Reproduce the data word for word, keeping every line complete.

══ Input data ══

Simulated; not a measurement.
{"formula": "Mn3GeC", "space_group": "I4/mcm", "property": "pair of antisites", "of": {"defect": "Ge and Mn on each other's sites", "charge": 0}, "method": {"name": "r²SCAN supercell, relaxed in a fixed cell", "program": "dft", "known_error": "It wasn't checked against measurement; in our tests larger cells changed it by up to 0.52 eV, and may change it by more where the two atoms aren't neighbours or leave their sites."}, "notes": ["Two nearby atoms of unlike elements, from among Ge and Mn, were exchanged in a ferrimagnetic supercell of 60 atoms that repeats every 9.3 Å, and all atoms were relaxed in the fixed cell.", "An element's sites are numbered in the order in which the structure lists them.", "The remaining notes are on the crystal's structure and ground state.", "A real form can lie above another if it is made at high pressure or temperature. DFT can also misrank two forms, as r²SCAN puts rutile above anatase, and hcp Co above bcc.", "r²SCAN can give a metal moments that are too large, or that the real one lacks, and can choose the wrong order."], "values": {"energy_to_exchange_two_nearby_atoms_eV": 3.34}, "structure": {"cell": {"a": 5.28, "c": 8.343}, "sites": [["Mn", "4a", 0, 0, 0.25], ["Mn", "8h", 0.1727, 0.6727, 0], ["Ge", "4b", 0, 0.5, 0.25], ["C", "4c", 0, 0, 0]], "relaxed_in": "r²SCAN", "starting_structure": "a measured one from the Crystallography Open Database"}, "ground_state": {"method": "r²SCAN", "program": "dft", "energy_above_hull_meV_per_atom": 27, "magnetic_order": "ferrimagnetic"}, "notes_on_the_results": {"notes": ["The cheapest pair is Ge–Mn2 (2.45 Å), whose exchange takes 3.34 eV.", "The mean distance to the atoms that were nearest to each site goes from 2.55 to 2.58 Å with Mn on Ge's site (7 Mn and 1 Ge, which end at 2.42 to 2.74 Å) and from 1.95 to 2.05 Å with Ge on Mn2's site (2 C).", "The exchanged atoms' moments: Mn −3.3 μB, against +2.0 on its own site. Each is counted in a sphere whose size follows the atom's shortest bond, so part of a change can come from that. It changes the crystal's net moment by −5.40 μB.", "A learned potential (PET-OMat) gave DFT its first guesses, and found no other low minimum by pushing the atoms around this pair, leaving aside any in which it goes back. Also relaxed: Ge–Mn1 (2.64 Å), 0.36 eV higher. That comparison is only on the relaxation's coarser k-points.", "The remaining notes are on the crystal's structure and ground state.", "The crystal lies 27 meV per atom above another structure of this formula, one built by analogy with a form of V₃GeC, in space group Cmcm."]}, "run_times": {"this_property": ["The learned potential PET-OMat, relaxations of a supercell with an antisite pair (60 atoms, 2 defect positions): 31 s on 16 vCPUs (AMD EPYC).", "r²SCAN relaxation in a fixed cell, 4 runs (60 atoms, 3×3×3 k-mesh, spin-polarised): from 2.5 min (5 steps) to 4.0 min (6 steps) on 16 vCPUs (AMD EPYC), summing to 12 min.", "r²SCAN single point, 4 runs (spin-polarised): from 93 s (10 atoms, 1,440 k-points) to 14 min (60 atoms, 240 k-points) on 16 vCPUs (AMD EPYC), summing to 19 min.", "r²SCAN single point (10 atoms, 162 k-points, spin-polarised): 31 s on 4 vCPUs (AMD EPYC).", "Together these used 8.5 vCPU-hours.", "Its runs, timed or not, include those on the perfect crystal."]}}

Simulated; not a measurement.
{"formula": "Y2FeNiAl4", "space_group": "Amm2", "property": "magnetic ground state among collinear orders", "method": {"name": "r²SCAN", "program": "dft", "known_error": "On metals of V to Ni other than oxides and halides in our tests, it told rightly whether a magnet has a net moment or is an antiferromagnet in 82 of 96, made strong magnets' net moments 14% too large on average, and gave moments to 13 of 22 that have no magnetic order. Its competing phases and elements may have used any of our builds. Put on one zero, their energies agreed within 0.13 meV per atom in nine of ten, but about one magnetic run in fifty ended in another state."}, "notes": ["The moments are spins alone, and a site's is that within a sphere whose radius is about 0.4 of its atom's shortest bond.", "A label such as Y1 counts that element's sites, in the structure's order.", "r²SCAN puts the magnetic metals Cr, Fe and Co too low in energy beside many of their compounds, so one that has been made can seem unstable, most of all where that element is among its competing phases.", "Plain r²SCAN's moments in the antiferromagnetic metals that we tested were about right where the measured ones are large, but 1 to 2 μB too high where those are about 2 μB or less. Plain r²SCAN also gives moments, small or large, to many metals that have no magnetic order."], "caution": "Some of these results are doubtful; see the notes after them.", "structure": {"cell": {"a": 6.969, "b": 4.021, "c": 10.325}, "sites": [["Y", "2a", 0, 0, 0], ["Y", "2b", 0.5, 0, 0.1243], ["Fe", "2a", 0, 0, 0.277], ["Ni", "2b", 0.5, 0, 0.847], ["Al", "4c", 0.2001, 0, 0.7219], ["Al", "4c", 0.3098, 0, 0.4056]], "relaxed_in": "r²SCAN", "starting_structure": "a calculated one from the Open Quantum Materials Database"}, "values": {"magnetic_order": "antiferromagnetic", "kind_of_order_is_decided_in_this_method": true, "net_moment_μB_per_formula_unit": 0.0, "site_moments_μB": {"Y1": [0.06, -0.06], "Fe": [2.14, -2.14]}, "list_of_orders": [{"order": "the ground state's order (spins opposed in none of the Fe–Fe pairs at 4.00 Å, none at 5.54 Å and all at 7.01 Å)", "energy_meV_per_magnetic_atom": -17.6}, {"order": "parallel spins", "energy_meV_per_magnetic_atom": 0}, {"order": "spins opposed in none of the Fe–Fe pairs at 4.00 Å, all at 5.54 Å and none at 7.01 Å", "energy_meV_per_magnetic_atom": 8.0}, {"order": "spins opposed in all of the Fe–Fe pairs at 4.00 Å, half at 5.54 Å and all at 7.01 Å", "energy_meV_per_magnetic_atom": 16.1}]}, "ground_state": {"method": "r²SCAN", "program": "dft", "energy_above_hull_meV_per_atom": 62}, "notes_on_the_results": {"notes": ["By their coarse meshes of k-points, the list's energies can be several meV off.", "Spins are parallel out to 5.54 Å, and opposed in all of the Fe–Fe pairs at 6.97 Å and in none at 7.94 Å. The spins form alternating (100) layers, 7.0 Å apart.", "This is the lowest state found from 11 collinear starts. The list's distances and energies, per Fe, are from rougher runs with fewer k-points, on the structure relaxed from parallel spins. With the two compared states relaxed and with the full k-points, this state lies 29 meV per Fe below parallel spins. The list leaves out further states, from +16.2 up."]}}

═══

▸ **Written reply**:
Simulated; not a measurement.
{"formula": "Mn3GeC", "space_group": "I4/mcm", "property": "pair of antisites", "of": {"defect": "Ge and Mn on each other's sites", "charge": 0}, "method": {"name": "r²SCAN supercell, relaxed in a fixed cell", "program": "dft", "known_error": "It wasn't checked against measurement; in our tests larger cells changed it by up to 0.52 eV, and may change it by more where the two atoms aren't neighbours or leave their sites."}, "notes": ["Two nearby atoms of unlike elements, from among Ge and Mn, were exchanged in a ferrimagnetic supercell of 60 atoms that repeats every 9.3 Å, and all atoms were relaxed in the fixed cell.", "An element's sites are numbered in the order in which the structure lists them.", "The remaining notes are on the crystal's structure and ground state.", "A real form can lie above another if it is made at high pressure or temperature. DFT can also misrank two forms, as r²SCAN puts rutile above anatase, and hcp Co above bcc.", "r²SCAN can give a metal moments that are too large, or that the real one lacks, and can choose the wrong order."], "values": {"energy_to_exchange_two_nearby_atoms_eV": 3.34}, "structure": {"cell": {"a": 5.28, "c": 8.343}, "sites": [["Mn", "4a", 0, 0, 0.25], ["Mn", "8h", 0.1727, 0.6727, 0], ["Ge", "4b", 0, 0.5, 0.25], ["C", "4c", 0, 0, 0]], "relaxed_in": "r²SCAN", "starting_structure": "a measured one from the Crystallography Open Database"}, "ground_state": {"method": "r²SCAN", "program": "dft", "energy_above_hull_meV_per_atom": 27, "magnetic_order": "ferrimagnetic"}, "notes_on_the_results": {"notes": ["The cheapest pair is Ge–Mn2 (2.45 Å), whose exchange takes 3.34 eV.", "The mean distance to the atoms that were nearest to each site goes from 2.55 to 2.58 Å with Mn on Ge's site (7 Mn and 1 Ge, which end at 2.42 to 2.74 Å) and from 1.95 to 2.05 Å with Ge on Mn2's site (2 C).", "The exchanged atoms' moments: Mn −3.3 μB, against +2.0 on its own site. Each is counted in a sphere whose size follows the atom's shortest bond, so part of a change can come from that. It changes the crystal's net moment by −5.40 μB.", "A learned potential (PET-OMat) gave DFT its first guesses, and found no other low minimum by pushing the atoms around this pair, leaving aside any in which it goes back. Also relaxed: Ge–Mn1 (2.64 Å), 0.36 eV higher. That comparison is only on the relaxation's coarser k-points.", "The remaining notes are on the crystal's structure and ground state.", "The crystal lies 27 meV per atom above another structure of this formula, one built by analogy with a form of V₃GeC, in space group Cmcm."]}, "run_times": {"this_property": ["The learned potential PET-OMat, relaxations of a supercell with an antisite pair (60 atoms, 2 defect positions): 31 s on 16 vCPUs (AMD EPYC).", "r²SCAN relaxation in a fixed cell, 4 runs (60 atoms, 3×3×3 k-mesh, spin-polarised): from 2.5 min (5 steps) to 4.0 min (6 steps) on 16 vCPUs (AMD EPYC), summing to 12 min.", "r²SCAN single point, 4 runs (spin-polarised): from 93 s (10 atoms, 1,440 k-points) to 14 min (60 atoms, 240 k-points) on 16 vCPUs (AMD EPYC), summing to 19 min.", "r²SCAN single point (10 atoms, 162 k-points, spin-polarised): 31 s on 4 vCPUs (AMD EPYC).", "Together these used 8.5 vCPU-hours.", "Its runs, timed or not, include those on the perfect crystal."]}}

Simulated; not a measurement.
{"formula": "Y2FeNiAl4", "space_group": "Amm2", "property": "magnetic ground state among collinear orders", "method": {"name": "r²SCAN", "program": "dft", "known_error": "On metals of V to Ni other than oxides and halides in our tests, it told rightly whether a magnet has a net moment or is an antiferromagnet in 82 of 96, made strong magnets' net moments 14% too large on average, and gave moments to 13 of 22 that have no magnetic order. Its competing phases and elements may have used any of our builds. Put on one zero, their energies agreed within 0.13 meV per atom in nine of ten, but about one magnetic run in fifty ended in another state."}, "notes": ["The moments are spins alone, and a site's is that within a sphere whose radius is about 0.4 of its atom's shortest bond.", "A label such as Y1 counts that element's sites, in the structure's order.", "r²SCAN puts the magnetic metals Cr, Fe and Co too low in energy beside many of their compounds, so one that has been made can seem unstable, most of all where that element is among its competing phases.", "Plain r²SCAN's moments in the antiferromagnetic metals that we tested were about right where the measured ones are large, but 1 to 2 μB too high where those are about 2 μB or less. Plain r²SCAN also gives moments, small or large, to many metals that have no magnetic order."], "caution": "Some of these results are doubtful; see the notes after them.", "structure": {"cell": {"a": 6.969, "b": 4.021, "c": 10.325}, "sites": [["Y", "2a", 0, 0, 0], ["Y", "2b", 0.5, 0, 0.1243], ["Fe", "2a", 0, 0, 0.277], ["Ni", "2b", 0.5, 0, 0.847], ["Al", "4c", 0.2001, 0, 0.7219], ["Al", "4c", 0.3098, 0, 0.4056]], "relaxed_in": "r²SCAN", "starting_structure": "a calculated one from the Open Quantum Materials Database"}, "values": {"magnetic_order": "antiferromagnetic", "kind_of_order_is_decided_in_this_method": true, "net_moment_μB_per_formula_unit": 0.0, "site_moments_μB": {"Y1": [0.06, -0.06], "Fe": [2.14, -2.14]}, "list_of_orders": [{"order": "the ground state's order (spins opposed in none of the Fe–Fe pairs at 4.00 Å, none at 5.54 Å and all at 7.01 Å)", "energy_meV_per_magnetic_atom": -17.6}, {"order": "parallel spins", "energy_meV_per_magnetic_atom": 0}, {"order": "spins opposed in none of the Fe–Fe pairs at 4.00 Å, all at 5.54 Å and none at 7.01 Å", "energy_meV_per_magnetic_atom": 8.0}, {"order": "spins opposed in all of the Fe–Fe pairs at 4.00 Å, half at 5.54 Å and all at 7.01 Å", "energy_meV_per_magnetic_atom": 16.1}]}, "ground_state": {"method": "r²SCAN", "program": "dft", "energy_above_hull_meV_per_atom": 62}, "notes_on_the_results": {"notes": ["By their coarse meshes of k-points, the list's energies can be several meV off.", "Spins are parallel out to 5.54 Å, and opposed in all of the Fe–Fe pairs at 6.97 Å and in none at 7.94 Å. The spins form alternating (100) layers, 7.0 Å apart.", "This is the lowest state found from 11 collinear starts. The list's distances and energies, per Fe, are from rougher runs with fewer k-points, on the structure relaxed from parallel spins. With the two compared states relaxed and with the full k-points, this state lies 29 meV per Fe below parallel spins. The list leaves out further states, from +16.2 up."]}}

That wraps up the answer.